I use two strategies. First, I pick up my children and rock them the way I did when they were young. Not only are our children reminded of the calm they felt as babies, but so are we as parents. It reverses the cycle of frustration, promoting calm instead.
Second, I refocus my thoughts by silently reciting the lyrics to "I Loved Her First," by Heartland: "But I loved her (him) first and I held her (him) first, And a place in my heart will always be hers (his), From the first breath she (he) breathed, When she (he) first smiled at me, I knew the love of a father runs deep." I focus my mind on the love I feel for my children. I shift my thoughts away from the out-of-bed behaviors, filling my mind with ideas about teaching my children to calm down and fall asleep.

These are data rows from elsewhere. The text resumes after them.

Relaxed crystal structures

Ca3NiN (Cmcm), relaxed in r2SCAN:
{"group": "Cmcm", "cell": {"a": 3.605, "b": 12.606, "c": 9.256}, "sites": [["Ni", "4c", 0, 0.2557, 0.25], ["N", "4a", 0, 0, 0], ["Ca", "4c", 0, 0.9291, 0.25], ["Ca", "8f", 0, 0.6258, 0.453]]}

CaLaNiN (Cmcm), relaxed in r2SCAN:
{"group": "Cmcm", "cell": {"a": 3.896, "b": 21.059, "c": 3.85}, "sites": [["Ca", "4c", 0, 0.0749, 0.25], ["La", "4c", 0, 0.3081, 0.25], ["Ni", "4c", 0, 0.4732, 0.25], ["N", "4c", 0, 0.196, 0.25]]}

CaLa3Ni2N2 (Amm2), relaxed in r2SCAN:
{"group": "Amm2", "cell": {"a": 3.845, "b": 3.849, "c": 21.718}, "sites": [["Ca", "2a", 0, 0, 0.0745], ["La", "2a", 0, 0, 0.3002], ["Ni", "2a", 0, 0, 0.4664], ["N", "2a", 0, 0, 0.1902], ["La", "2b", 0.5, 0, 0.9216], ["La", "2b", 0.5, 0, 0.6882], ["Ni", "2b", 0.5, 0, 0.5283], ["N", "2b", 0.5, 0, 0.8011]]}

CaLa4Ni2N3 (Amm2), relaxed in r2SCAN:
{"group": "Amm2", "cell": {"a": 3.815, "b": 3.807, "c": 27.191}, "sites": [["La", "2a", 0, 0, 0], ["N", "2b", 0.5, 0, 0.4997], ["N", "2a", 0, 0, 0.0935], ["La", "2b", 0.5, 0, 0.5921], ["Ca", "2a", 0, 0, 0.1846], ["Ni", "2b", 0.5, 0, 0.7236], ["Ni", "2b", 0.5, 0, 0.2729], ["N", "2a", 0, 0, 0.9024], ["La", "2b", 0.5, 0, 0.4077], ["La", "2a", 0, 0, 0.8093]]}

Ca2Ac3Ni2N3 (Cmmm), relaxed in r2SCAN:
{"group": "Cmmm", "cell": {"a": 3.941, "b": 26.785, "c": 3.981}, "sites": [["Ac", "2a", 0, 0, 0], ["N", "2c", 0.5, 0, 0.5], ["N", "4i", 0, 0.0991, 0], ["Ac", "4j", 0, 0.4, 0.5], ["Ca", "4i", 0, 0.1924, 0], ["Ni", "4j", 0, 0.2698, 0.5]]}

Relaxed structures: La2SbBi

Films of La2SbBi with (11-20) faces were cut to different thicknesses. Each has the bulk's composition, and bare surfaces. Indices refer to the conventional cell of the ordered crystal (R-3m). On the cubic axes of the simpler crystal in which Sb and Bi aren't told apart, (11-20) is of the type {110}. The in-plane lattice was held at the bulk's, and all atoms relaxed.

The (11-20) surface of La2SbBi (R-3m), 4.6 Å film, relaxed in PBEsol (VASP):
8
Lattice="7.9632 0.0001 0 -2.6544 7.5076 0 0 0 15.2989" pbc="T T F"
Bi -1.327 3.754 6.413
Sb 3.982 0 6.551
La 1.346 1.85 6.737
La 3.963 5.658 6.737
La 5.29 1.904 8.562
La 0.019 5.604 8.562
Sb 2.654 3.754 8.748
Bi 0 0 8.886

The (11-20) surface of La2SbBi (R-3m), 6.9 Å film, relaxed in PBEsol (VASP):
12
Lattice="7.9632 0.0001 0 -2.6544 7.5076 0 0 0 17.5978" pbc="T T F"
Bi -1.327 3.754 6.391
Sb 3.982 0 6.501
La 1.38 1.878 6.637
La 3.929 5.63 6.637
Bi 0 0 8.799
La 5.289 1.878 8.799
Sb 2.654 3.754 8.799
La 0.02 5.63 8.799
La 1.38 1.878 10.96
La 3.929 5.63 10.96
Sb 3.982 0 11.097
Bi -1.327 3.754 11.206

The (11-20) surface of La2SbBi (R-3m), 9.2 Å film, relaxed in PBEsol (VASP):
16
Lattice="7.9632 0.0001 0 -2.6544 7.5076 0 0 0 19.8967" pbc="T T F"
Bi -1.327 3.754 6.414
Sb 3.982 0 6.505
La 1.373 1.881 6.686
La 3.935 5.627 6.686
La 5.284 1.875 8.689
La 0.025 5.633 8.689
Bi 0 0 8.805
Sb 2.654 3.754 8.814
Sb 3.982 0 11.083
Bi -1.327 3.754 11.092
La 1.352 1.879 11.208
La 3.957 5.629 11.208
La 5.263 1.873 13.211
La 0.046 5.635 13.211
Sb 2.654 3.754 13.392
Bi 0 0 13.482

Relaxed structures: Ni8N

In Ni8N, the spins of the Ni atoms were started parallel, alternating in sign from one plane of Ni to the next, or absent. The atoms, the lattice and the sizes of the moments relaxed in each state.

Ni8N (Fm-3m), spins ferromagnetic, relaxed in PBEsol (VASP):
{"group": "Fm-3m", "cell": {"a": 7.119}, "sites": [["N", "4a", 0, 0, 0], ["Ni", "8c", 0.25, 0.25, 0.25], ["Ni", "24e", 0, 0, 0.2573]]}

Ni8N (Fm-3m), spins alternating (001) planes, relaxed in PBEsol (VASP):
{"group": "Fm-3m", "cell": {"a": 7.119}, "sites": [["N", "4a", 0, 0, 0], ["Ni", "8c", 0.25, 0.25, 0.25], ["Ni", "24e", 0, 0, 0.2573]]}

Ni8N (Fm-3m), spins alternating (111) planes, relaxed in PBEsol (VASP):
{"group": "Fm-3m", "cell": {"a": 7.117}, "sites": [["N", "4a", 0, 0, 0], ["Ni", "8c", 0.25, 0.25, 0.25], ["Ni", "24e", 0, 0, 0.2573]]}

Ni8N (Fm-3m), no spin, relaxed in PBEsol (VASP):
{"group": "Fm-3m", "cell": {"a": 7.113}, "sites": [["N", "4a", 0, 0, 0], ["Ni", "8c", 0.25, 0.25, 0.25], ["Ni", "24e", 0, 0, 0.2572]]}
Relaxed structures: Ni3Sn2 with Ga on 4 of 8 Sn sites

The cell and atoms relaxed within their starting symmetry. The learned potential PET-MAD chose the sites of any additives.

The crystal (Ga4Ni12Sn4), relaxed in r2SCAN:
{"group": "Pnma", "cell": {"a": 6.773, "b": 5.096, "c": 7.968}, "sites": [["Ga", "4c", 0.0593, 0.75, 0.4049], ["Ni", "4c", 0.0975, 0.25, 0.8629], ["Ni", "8d", 0.2478, 0.5047, 0.1136], ["Sn", "4c", 0.0936, 0.75, 0.8552]]}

3. Pull, don't push: In many martial arts, when someone attacks you, the idea is to pull their attack toward you and control their energy. The principal is also true for putting children to bed. When my children fight sleep, I do not fight back (push), I find some way to connect to them (pull). Often, they are not tired-being physically active in the winter is hard to do-so they are not physically ready to sleep. Instead of lecturing them about sleeping, keep them up a little longer by reading or playing with them. But-stay in their room while they tire themselves out.
4. Follow good sleep "hygiene" habits: As a parent, I teach my children to brush their teeth and blow their noses. Children learn good hygiene habits about health from us, and they can learn sleep hygiene too. The rules of sleep hygiene are simple: (a) keep the same bedtime every night; (b) follow the same schedule each night (for example, bath, PJs, story, bed); (c) keep the room dark and quiet; and (d) be calm to set a relaxing tone before sleep. As parents, we can use times when going to bed is tricky to reinforce the use of these hygiene habits-and teach a life-long lesson about how to go to sleep.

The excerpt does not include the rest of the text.